An RSS sampler is a small monitor that wakes up on a timer, reads a process’s RSS
(Resident Set Size, the slice of its memory actually resident in physical RAM, as opposed to
swapped out to disk or merely reserved on paper), and logs the number. String those readings
together and you get a memory trajectory: a curve of real footprint over time instead of a
single after-the-fact figure. “Self-monitoring” just means the process samples itself: it
spins up a little background thread that watches its own RSS while the real work runs, so you
don’t need an external top/ps babysitter racing to catch the peak before it vanishes.
The reason you reach for one is the OOM cliff. A long job, say, chewing through a 730-second audio file, can sail along for minutes and then get killed outright by the operating system the instant its footprint crosses what the machine physically has. A lone “peak memory” number tells you that it died, not when or how fast it was climbing.
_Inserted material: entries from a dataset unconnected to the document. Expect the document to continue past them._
# Neural-network predictions for possibly hypothetical materials (not first-principles results)

With ML-r2SCAN+rVV10, we obtain for amorphous Bi42In20S22Te16 (remark: a learned potential made the glass) a mass per unit volume of 6.51 g/cm3.
With ML-r2SCAN, we obtain for amorphous Ni60La36Ti4 alloy (remark: a learned potential made the glass) a mass per unit volume of 7.43 g/cm3.
With ML-r2SCAN, we obtain for amorphous Ca72Ni18Ga10 alloy (remark: a learned potential made the glass) a mass per unit volume of 2.33 g/cm3.
With ML-r2SCAN+rVV10, we obtain for a-Al2O3-TiO2-P2O5 (molar ratio 52.1:34.7:13.2) (remark: a learned potential made the glass) a mass per unit volume of 3.17 g/cm3.
With ML-r2SCAN, we obtain for amorphous Ta58B24Ge9Te9 (remark: a learned potential made the glass) a mass per unit volume of 13.16 g/cm3.
With ML-r2SCAN, we obtain for amorphous Fe68Ni15P17 (remark: a learned potential made the glass) a mass per unit volume of 7.38 g/cm3.
With ML-r2SCAN, we obtain for amorphous Fe64B27Ta9 alloy (remark: a learned potential made the glass) a mass per unit volume of 8.66 g/cm3.
With ML-r2SCAN, we obtain for amorphous Ni54B31Al15 alloy (remark: a learned potential made the glass) a mass per unit volume of 6.83 g/cm3.
Calculations on amorphous Ti59B29Hf12 alloy with ML-r2SCAN (remark: a learned potential made the glass) yield a mass per unit volume of 6.09 g/cm3.
Calculations on amorphous P46Ge22Se32 with ML-r2SCAN+rVV10 (remark: a learned potential made the glass) yield a mass per unit volume of 3.73 g/cm3.
With ML-r2SCAN+rVV10, we obtain for a-Al2O3-Y2O3-WO3 (molar ratio 58.7:24.8:16.5) (remark: a learned potential made the glass) a mass per unit volume of 4.34 g/cm3.
Calculations on a-In2O3-TeO2 (molar ratio 86.9:13.1) with ML-r2SCAN+rVV10 (remark: a learned potential made the glass) yield a mass per unit volume of 6.79 g/cm3.
Calculations on amorphous Fe52Ga33P15 alloy with ML-r2SCAN (remark: a learned potential made the glass) yield a mass per unit volume of 7.25 g/cm3.
Calculations on a-Si50Zr32Ti11Ta7 with ML-r2SCAN (remark: a learned potential made the glass) yield a mass per unit volume of 5.94 g/cm3.
Calculations on amorphous In68Sb25Te7 oxide with ML-r2SCAN+rVV10 (remark: a learned potential made the glass) yield a mass per unit volume of 6.57 g/cm3.
With ML-r2SCAN+rVV10, we obtain for a-Ta2O5-ZnO-HfO2-In2O3 (molar ratio 25.5:44.3:21.5:8.7) (remark: a learned potential made the glass) a mass per unit volume of 7.61 g/cm3.
Calculations on a-SiO2-Ga2O3 (molar ratio 68.4:31.6) with ML-r2SCAN+rVV10 (remark: a learned potential made the glass) yield a mass per unit volume of 3.30 g/cm3.
Calculations on a-HfO2-ZrO2-Ta2O5 (molar ratio 46.7:42.2:11.1) with ML-r2SCAN+rVV10 (remark: a learned potential made the glass) yield a mass per unit volume of 7.72 g/cm3.
Calculations on amorphous Ti76La24 oxide with ML-r2SCAN+rVV10 (remark: a learned potential made the glass) yield a mass per unit volume of 4.65 g/cm3.
With ML-r2SCAN+rVV10, we obtain for a-Te40Se38Ge22 (remark: a learned potential made the glass) a mass per unit volume of 4.84 g/cm3.
With ML-r2SCAN, we obtain for amorphous Zr39B35Ni15Cu11 alloy (remark: a learned potential made the glass) a mass per unit volume of 6.67 g/cm3.
With ML-r2SCAN+rVV10, we obtain for amorphous Si63Sc16Zr14Y7 oxynitride with 13% N (remark: a learned potential made the glass) a mass per unit volume of 3.29 g/cm3.
With ML-r2SCAN+rVV10, we obtain for a-As61Se39 (remark: a learned potential made the glass) a mass per unit volume of 4.51 g/cm3.
With ML-r2SCAN, we obtain for amorphous Ti70Al24P6 (remark: a learned potential made the glass) a mass per unit volume of 4.18 g/cm3.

Crystal  Space group  System  Method  Remark  Result
Al2SiO5  P-1  H interstitial (H_i)  an ML model of the study of a defect (r2SCAN, against HSE06's band edges)  further charges may be stable  defect's formation energy in mid-gap, under the growth that favours it 1.95 eV
TiInCo16Si3Pd3  Cm  -  ML-r²SCAN  -  formation energy -0.14 eV per atom
a-SiO2 with a V3Nb overlayer  -  -  ML-r²SCAN  a learned potential made the glass  unrelaxed work of separation 2.51 J/m²
amorphous Si55Zr30B15 oxide  -  -  ML-r2SCAN+rVV10  a learned potential made the glass  Young's modulus 67 GPa
YSnPt7  P4/mmm  -  ML-r²SCAN  -  shear modulus 73 GPa
amorphous Ge12S57Te31  -  -  ML-r2SCAN+D3  a learned potential made the glass  formation energy -0.03 eV/atom
Ag4TiSr2GeO8  C2  (201)-oriented surface  ML-r2SCAN+rVV10  -  surface energy 0.96 J/m²
amorphous 65SiO2-25Y2O3-10ZrO2 (mol%)  -  -  ML-r2SCAN+rVV10  a learned potential made the glass  formation energy -3.39 eV/atom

- tetragonal Hf2 In1 Ti3 [P-4m2]: ML-r²SCAN+rVV10 bulk modulus K 109 GPa
- ZnS2 [P-421m]: ML-HSE ε(0) 7.5
- amorphous Te45Ba42Ge13 oxide: ML-r²SCAN+rVV10 (remark: a learned potential made the glass) formation energy per atom -2.02 eV/atom
- tetragonal O7 Tc2 W1 [I-4m2]: ML-r²SCAN predicted bandgap energy 0.03 eV
- hexagonal In3 Ni1 Y8 [P6_3mc]: ML-r²SCAN formation energy from the elements -0.46 eV/atom
- Nd(SeH)3 [P63/m], (11-20) surface: ML-r²SCAN+rVV10 surface formation energy 0.33 J/m2
- tetragonal H6 N1 O4 V1 [I-42d]: ML-HSE formation energy from the elements -1.24 eV/atom
- orthorhombic Al1 Ba3 Ge2 [Pnma]: ML-r²SCAN predicted bandgap energy 0.00 eV
- Mg3Al3Zn44InPd [P1]: ML-r²SCAN predicted bandgap energy 0.00 eV
- RbK(NH2)2 [Pm], (210) surface: ML-r²SCAN surface formation energy 0.16 J/m2
- NiSb2 on AlN(0001): ML-r²SCAN interfacial energy 2.13 J/m2
- rhombohedral Cd1 O3 Ti1 [R-3]: ML-HSE06, on the structure from r²SCANh HSE06 electronic dielectric constant 4.73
# A fitted model's guesses for materials that may not exist (not calculations)

monolayer TiS3 on NbSe2 by ML-r2SCAN+rVV10 with HSE06 band edges (remark: this method failed a lab check) -> electron injection barrier 0.85 eV
CuZn(110)/1L SnSe junction by ML-r2SCAN+rVV10 with HSE06 band edges (remark: this method failed a lab check) -> electron injection barrier 0.76 eV
PdTe₂/1L SnS junction by ML-r2SCAN+rVV10 with HSE06 band edges (remark: this method failed a lab check) -> electron injection barrier 1.31 eV
monolayer SnS on Ru(0001) by ML-r2SCAN+rVV10 with HSE06 band edges (remark: this method failed a lab check) -> electron injection barrier 0.82 eV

The trajectory tells you the shape: flat and safe, a slow creep with room to spare, or a leak that ramps until it walks off the edge. That’s the difference between “fp16 halves the footprint, so the small model should survive the file that killed the fp32 run” being a hope and being a measurement.
It pairs naturally with the memory levers on the model side. The footprint RSS measures is driven mostly by a model’s parameters and the numeric precision they’re stored at, which is exactly what quantized formats like GGUF and the engines that load them (GGML ) exist to shrink. An RSS sampler is how you check whether that shrink actually bought enough headroom on this machine, for this workload, instead of trusting the arithmetic and finding out at second 730.